Where were you? Bimini. It would be nice to be in Bimini again, where Van Campen Heilner, famed authority on bone-fishing in the Bahamas, rules in solitary glory as the King of Paradise Point. Nice to go bone-fishing with Van again. Maybe this bright blue blonde doesn't care for bonefishing. To hell with her. You and Van would go anyway, sailing across the bay with Benjy chewing up the chum in the stern of the dinghy. Quiet! Let down the anchor as softly as possible; Benjy's eye has caught a flash of blue shadow fifty feet ahead. He heaves out the chum and waits; you rig your tackle nervously. All right. You cast out a whirring line toward the spot where the chum has settled. You tense. Your line is dragged slowly out, an infinitely slow strike, three or four measured clicks on your reel; then suddenly the reel bursts into a demoniac shriek as the bone-fish suddenly hooked, rips off a hundred, two hundred feet of line and majestically plunges across the bay with the bit in his teeth. . . .
"Well. You drain your glass and set it down with finality. Now or never. You rise and lurch unsteadily toward her table, tossed a bit by a sudden squall that seems to have sprung up from nowhere and whipped the Terrace into veritable whitecaps; and then you halt. Her chair is there, pushed back; her empty glass rests in a little ring of moisture, and the crumpled straw leans unconcernedly against the side. A silver coin lingers dutifully for the steward in the center of the deserted table.

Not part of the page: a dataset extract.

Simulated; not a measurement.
{"formula": "CsRb3Os2O8", "space_group": "P-3m1", "property": "orbital make-up of the electronic states", "method": {"name": "r²SCAN, with Löwdin's projections of the states", "program": "our DFT code", "known_error": "In our tests on 61 crystals, our DFT code and VASP agreed within 0.05 eV on a centre and 1 point on a share nine times in ten, but another choice of orbitals often changes a share by 10 to 60% of itself, and typically moves a centre by 0.1 eV, or by 0.3 for an early metal's d and 0.7 for a metal's p."}, "notes": ["Our DFT code projects the states on free atoms' orbitals, made orthogonal by Löwdin's method, and our own script averages over energy, so counts and shares are approximate.", "A shell's centre is the mean energy of the middle 80% of its filled states, over all its element's atoms, and its marks are the means around their 10% and 90% points. Its count includes its share of the bonds, so a formally empty shell has one too.", "What a shell has below the lowest energy that is counted, as in the 2s bands of N, O and F, is left out, so its count can be short.", "Energies are from the valence-band top, and states are counted down to −12 eV, or −17 for Cs 5p and Rb 4p. A shell may have gaps between its marks, so its centre is a mean and needn't be a level. Weight in a distant band can pull a mark far out, and the centre too.", "The shares of the highest filled and the lowest empty state are means over any states that are degenerate with them. Those within 0.3 eV can differ, since a flatter band nearby can outweigh that state.", "The rest of the states lies in shells that aren't named, such as most elements' outer s, or in no orbital, as between the atoms. Most metals' empty p shells aren't projected on, so their neighbours' counts and shares take in part of that weight.", "The empty d shell of Cs isn't projected on, so the other atoms' shares take in part of that weight.", "These states are calculated without spin–orbit coupling, which would split Cs 5p, Os 5d and Rb 4p.", "The remaining notes are on the crystal's structure and ground state.", "With spin–orbit coupling a gap in r²SCAN is usually too narrow, so it needn't be nearer the real one than the gap without.", "The magnetic orders were compared without spin–orbit coupling, which is strong on Os, and can change which is lowest.", "r²SCAN can choose the wrong magnetic order, or give one to a crystal that really has none."], "caution": "The crystal's structure or ground state is in some doubt; see the notes after the results.", "structure": {"cell": {"a": 6.327, "c": 8.915}, "sites": [["Cs", "1a", 0, 0, 0], ["Rb", "1b", 0, 0, 0.5], ["Rb", "2d", "1/3", "2/3", 0.1919], ["Os", "2d", "1/3", "2/3", 0.6856], ["O", "2d", "1/3", "2/3", 0.487], ["O", "6i", 0.1819, 0.8181, 0.7637]], "relaxed_in": "r²SCAN", "starting_structure": "a calculated one from the Alexandria database"}, "values": {"filled_shells": {"Cs 5p": {"electrons_per_atom": 5.9, "centre_eV": -8.85, "lower_mark_eV": -9.0, "upper_mark_eV": -6.9}, "Rb 4p": {"electrons_per_atom": 6.0, "centre_eV": -11.65, "lower_mark_eV": -11.9, "upper_mark_eV": -11.2}, "Os 5d": {"electrons_per_atom": 5.1, "centre_eV": -6.07, "lower_mark_eV": -7.1, "upper_mark_eV": -0.4}, "O 2p": {"electrons_per_atom": 4.9, "centre_eV": -4.55, "lower_mark_eV": -6.9, "upper_mark_eV": -2.5}}, "shares_within_0.3_eV_of_the_valence_band_top_percent": {"O 2p": 53, "Os 5d": 43, "the rest": 5}, "shares_within_0.3_eV_of_the_conduction_band_bottom_percent": {"Os 5d": 51, "O 2p": 42, "the rest": 7}, "shares_of_the_highest_filled_state_percent": {"O 2p": 54, "Os 5d": 43, "the rest": 3}, "shares_of_the_lowest_empty_state_percent": {"Os 5d": 51, "O 2p": 40, "the rest": 10}}, "ground_state": {"method": "r²SCAN", "program": "our DFT code", "energy_above_hull_meV_per_atom": 89, "magnetic_order": "antiferromagnetic"}, "notes_on_the_results": {"notes": ["The highest energy at which Cs 5p holds most of the states is −8.91 eV, and the next band begins 1.70 eV above that. The highest energy at which Rb 4p holds most of the states is −11.11 eV, and the next band begins 2.05 eV above that.", "The remaining notes are on the crystal's structure and ground state.", "Without a U, the gap in r²SCAN of a compound with moments on an open d shell can be several times too narrow."]}, "run_times": {"this_property": ["Our DFT code, r²SCAN single point with density of states (28 atoms, 36 k-points, 315-point k-mesh for the density of states, spin-polarised): 2.2 min on 16 vCPUs (Intel Xeon)."]}}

You sit down heavily in the chair where she sat; and then, because there is something about the climate of Nassau that makes for fatalism, you push the coin casually toward the steward' as he approaches and order another Planter's Punch.
No. It is not the mixture of lime and sugar and rum that is the secret of it. Those things we can assemble as well at home. It is not the thoroughness of the shaking you give, nor even the dash of red pepper if desired. Our formula goes deeper than that. For a Planter's Punch requires blue water, the catholic sun that blesses Nassau daily, the soft stir of life murmuring and smiling carelessly beneath the palms in the lazy, languorous climate of the Bahamas.
And therefore, for those venturous connoisseurs who wish to experience a Planter's Punch as it should be tasted, I offer the following revised recipe: PLANTER'S PUNCH: Use tall suitcase. Toss in one pair of white flannels, two clean shirts, a toothbrush, and one ticket to Nassau. Dash aboard the S. S. Munargo the following Friday, shake well for sixty hours, land and proceed directly to the Terrace of the New Colonial; and, if an attractive blonde happens to be seated at a nearby table, order your Planter's Punch served with two straws.